Once the ground is workable (meaning, you can easily dig without straining to push through frozen dirt) Thomas said to go ahead and plant cold-loving pansies, kale, spinach, carrots and beets. They are more likely to survived the vagaries of the upstate spring than other common garden mates.

In Ballston Lake, interior designer Julie Maleski Putzel is going into her second full growing season after moving to a new place in 2020. Maleski Putzel faced multiple challenges when she set out to become a flower grower. Her goal was to grow a lush cut-flower garden, and she planted 2,000 bulbs in the fall of 2020 along with peony and rose bushes on her 16-acre property.

In addition to learning how to handle soil with a lot of clay content, Maleski Putzel also had to guess as to what previous owners of her property planted she took over.
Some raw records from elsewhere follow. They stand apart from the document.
Formula  Symmetry  Case  Method  Remark  Result  experimental value
LiCuAg₆O₄  C2, no. 5  under biaxial strain of +2% in the (010) plane  DFT (PBE)  -  lattice constant a 8.717 Å; lattice constant b 9.480 Å; lattice constant c 5.962 Å; density 7.223 g/cm³; mean distance to the nearest neighbour 2.114 Å; shortest distance from O to its first shell of neighbours 2.054 Å  -
Co₂ZrSnH₆  Amm2, no. 38  FM spin arrangement  DFT (PBE)  -  density of states within about 0.2 eV of the Fermi level 0.464 states/eV per atom; spin polarisation near the Fermi level -3.95 %  -
SnPbSSe  -  sheet, +0.75% biaxial strain in its plane  DFT (LDA)  -  calculated band gap 0.85 eV  -
Li₂RbBiI₆  Fm3̄m, no. 225  -  PBE0  -  calculated band gap 3.83 eV  -
AgCuSe (copper silver selenide)  P4/nmm, no. 129  -  PET-OMAD-S (machine-learned potential)  without LO-TO splitting  top optical phonon 188 cm-1  -
ordered Cd₀.₅Zn₀.₅Se  P6₃mc, no. 186  +3% (0001) biaxial strain, out-of-plane dimension fixed  Stillinger-Weber (force field)  without LO-TO splitting  top optical phonon 299 cm-1  -
ordered Hf₀.₅Zr₀.₅O₂  Pmmn, no. 59  -  rev-vdW-DF2  -  calculated smallest direct gap 4.195 eV  -
CdTiSi₂O₇  C2, no. 5  -  DFT (PBE)  -  energy of formation -2.55 eV/atom  -
NbRuCoAl  P4mm, no. 99  under biaxial strain of -2.4% in the (001) plane  DFT (PBEsol)  -  volume 13.3 Å³/atom  -
ordered W₀.₅Mo₀.₅O₃  Cmcm, no. 63  under biaxial strain of -1.5% in the (001) plane  DFT (PBEsol)  -  volume 13.6 Å³/atom  -
InGaP2  Cm  at 0.5 GPa  DFT (PBEsol)  -  lattice constant a 6.900 Å; lattice constant b 11.99 Å; lattice constant c 6.887 Å; density 4.561 g/cm³; mean distance to the nearest neighbour 2.395 Å; shortest distance from Ga to its first shell of neighbours 2.330 Å  -
AgInTe₂ (silver indium telluride)  R3̄m, no. 166  -  DFT (PBEsol)  -  longitudinal speed of sound in a polycrystal 3.507 km/s; transverse speed of sound in a polycrystal 1.760 km/s; elastic Debye temperature 198.2 K  AgInTe2 (I-42d): transverse speed of sound = 1.504 km/s (polycrystal, 295 K, ultrasonic pulse-echo), Debye temperature = 155.9 K (extrapolated to 0 K); AgInTe2 (diamond-like, I-42d): longitudinal speed of sound = 3.159 km/s (ceramic, ultrasonic resonance interference)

Two hard lessons: deer like tulips; and without hardening off (more on that later), many seedlings will die after they’re transferred from indoor living to the outdoors. 

This month, Maleski Putzel has trays planted with seeds for snapdragons, sweet peas, dill, Queen Anne’s lace, corn cockle, larkspur, poppies, bachelor button and pin cushion. She keeps them in her garage and pulls them out for sun each day for a couple hours for what’s called “hardening off.” Plants need to have a waxy coating to protect them from the elements, but seeds grown inside take much longer to develop the layer because they emerge in a softer environment. Putting the plants outside for a few hours each day this time of year helps the seedlings to develop the coating in preparation for further growth later in the year. 

Don’t fertilize yet: If the ground is frozen, the mixture won’t help anyway and it’s illegal in New York to apply fertilizer before April 1. See other advice from the state Department of Environmental Conservation on their website.

Divide to thrive: Perennials like irises, day lilies, sedum and ornamental grasses expand every year. When the plant gets to be two feet across, it’s time to divide it. Don’t worry about a surgical maneuver. Use a sharp-edged shovel and some strength to split the plant once or twice through the greenery and the roots, then replant the new portions elsewhere. 

Feed the plant, repel the critters: To keep deer away from her tulips, Julie Maleski Putzel scatters Repels-All granules. It won’t hurt animals, but it will irritate them enough they will look for food elsewhere. She also applies Neptune’s Harvest – diluted fish emulsion – once a month, which both fertilizes and keeps deer away.

Try something new: Gardener Rochelle Thomas recommends sedum autumn joy. Low-maintenance and hardy, it looks like a big succulent, then produces a rusty-pink bloom in the fall. Bees love it.